Computing matching statistics and maximal exact matches on compressed full-text indexes. (English)
Chavez, Edgar (ed.) et al., String processing and information retrieval. 17th international symposium, SPIRE 2010, Los Cabos, Mexico, October 11‒13, 2010. Proceedings. Berlin: Springer (ISBN 978-3-642-16320-3/pbk). Lecture Notes in Computer Science 6393, 347-358 (2010).

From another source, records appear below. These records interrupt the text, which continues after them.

Computed values

crystal & space group & method & result & lab value \\
\hline
monoclinic ordered Bi$_2$Te$_{2.5}$S$_{0.5}$ & Cm, No. 8 & HSE06 hybrid DFT & theoretical smallest direct band-gap energy E$_g$,dir 0.85 eV; theoretical band gap with SOC 0.00 eV & - \\
monoclinic C$_7$H$_8$O$_4$ & P2$_1$/c, No. 14 & HSE06 hybrid DFT & theoretical smallest direct band-gap energy E$_g$,dir 6.36 eV; theoretical band gap with SOC 6.27 eV & - \\
trigonal Ge$_2$Sb$_2$Se$_5$ & P$\bar{3}$m1, No. 164 & HSE06 hybrid DFT & theoretical smallest direct band-gap energy E$_g$,dir 0.46 eV; theoretical band gap with SOC 0.39 eV; theoretical smallest same-k valence-to-conduction gap with SOC 0.39 eV & - \\
triclinic V$_2$Si$_2$O$_7$ & P$\bar{1}$, No. 2 & HSE06 hybrid DFT & theoretical smallest direct band-gap energy E$_g$,dir 3.26 eV & - \\
C10H5F4MnO2 & P-1 & r²SCAN+rVV10 & theoretical smallest direct band-gap energy E$_g$,dir 3.37 eV & - \\
trigonal rubidium tellurite (Rb$_2$TeO$_3$) & P$\bar{3}$, No. 147 & HSE06 hybrid DFT & theoretical smallest direct band-gap energy E$_g$,dir 4.96 eV; theoretical band gap with SOC 4.77 eV; theoretical smallest same-k valence-to-conduction gap with SOC 4.95 eV & - \\
tetragonal Sn$_2$FeTe$_2$F$_2$ & P$\bar{4}$m2, No. 115 & r2SCAN meta-GGA & theoretical smallest direct band-gap energy E$_g$,dir 0.52 eV & - \\
LiAcMn2H8 & R-3 & HSE06 hybrid DFT & theoretical smallest direct band-gap energy E$_g$,dir 2.34 eV; theoretical band gap with SOC 2.27 eV & - \\
rhombohedral SnK$_4$Br$_6$ & R$\bar{3}$c, No. 167 & HSE06 hybrid DFT & theoretical smallest direct band-gap energy E$_g$,dir 4.11 eV; theoretical band gap with SOC 3.88 eV; theoretical smallest same-k valence-to-conduction gap with SOC 3.89 eV & - \\
cubic TaYBa$_2$S$_6$ & Fm$\bar{3}$m, No. 225 & HSE06 hybrid DFT & theoretical smallest direct band-gap energy E$_g$,dir 1.27 eV; theoretical band gap with SOC 1.19 eV; theoretical smallest same-k valence-to-conduction gap with SOC 1.19 eV & - \\
rhombohedral NbTlLi$_6$O$_6$ & R$\bar{3}$m, No. 166 & HSE06 hybrid DFT & theoretical smallest direct band-gap energy E$_g$,dir 4.73 eV; theoretical band gap with SOC 4.29 eV; theoretical smallest same-k valence-to-conduction gap with SOC 4.36 eV & - \\
orthorhombic PdNa$_2$RbO$_2$ & Pnnm, No. 58 & HSE06 hybrid DFT & theoretical smallest direct band-gap energy E$_g$,dir 1.88 eV & - \\
monoclinic Bi$_2$GeO$_5$ & C2/c, No. 15 & HSE06 hybrid DFT & theoretical smallest direct band-gap energy E$_g$,dir 3.86 eV; theoretical band gap with SOC 3.42 eV; theoretical smallest same-k valence-to-conduction gap with SOC 3.44 eV & Bi2GeO5 (orthorhombic, Cmc21): optical gap 3.35 eV (powder, nanostructure, from absorption edge near 370 nm, nanosheet microflowers, UV-vis diffuse reflectance) \\
orthorhombic MnCuRb$_2$Cl$_5$ & Cmc2$_1$, No. 36 & r²SCAN+U+rVV10 & theoretical smallest direct band-gap energy E$_g$,dir 2.23 eV & - \\
rhombohedral Fe$_4$ZnCuO$_8$ & R3m, No. 160 & HSE06 hybrid DFT & theoretical smallest direct band-gap energy E$_g$,dir 2.06 eV & - \\
AgMnH2Cl8 & C2/m & HSE06 hybrid DFT & theoretical smallest direct band-gap energy E$_g$,dir 1.60 eV & - \\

Summary: Exact string matching is a problem that computer programmers face on a regular basis, and full-text indexes like the suffix tree or the suffix array provide fast string search over large texts. In the last decade, research on compressed indexes has flourished because the main problem in large-scale applications is the space consumption of the index. Nowadays, the most successful compressed indexes are able to obtain almost optimal space and search time simultaneously. It is known that a myriad of sequence analysis and comparison problems can be solved efficiently with established data structures like the suffix tree or the suffix array, but algorithms on compressed indexes that solve these problem are still lacking at present. Here, we show that matching statistics and maximal exact matches between two strings $S ^{1}$ and $S ^{2}$ can be computed efficiently by matching $S ^{2}$ backwards against a compressed index of $S ^{1}$.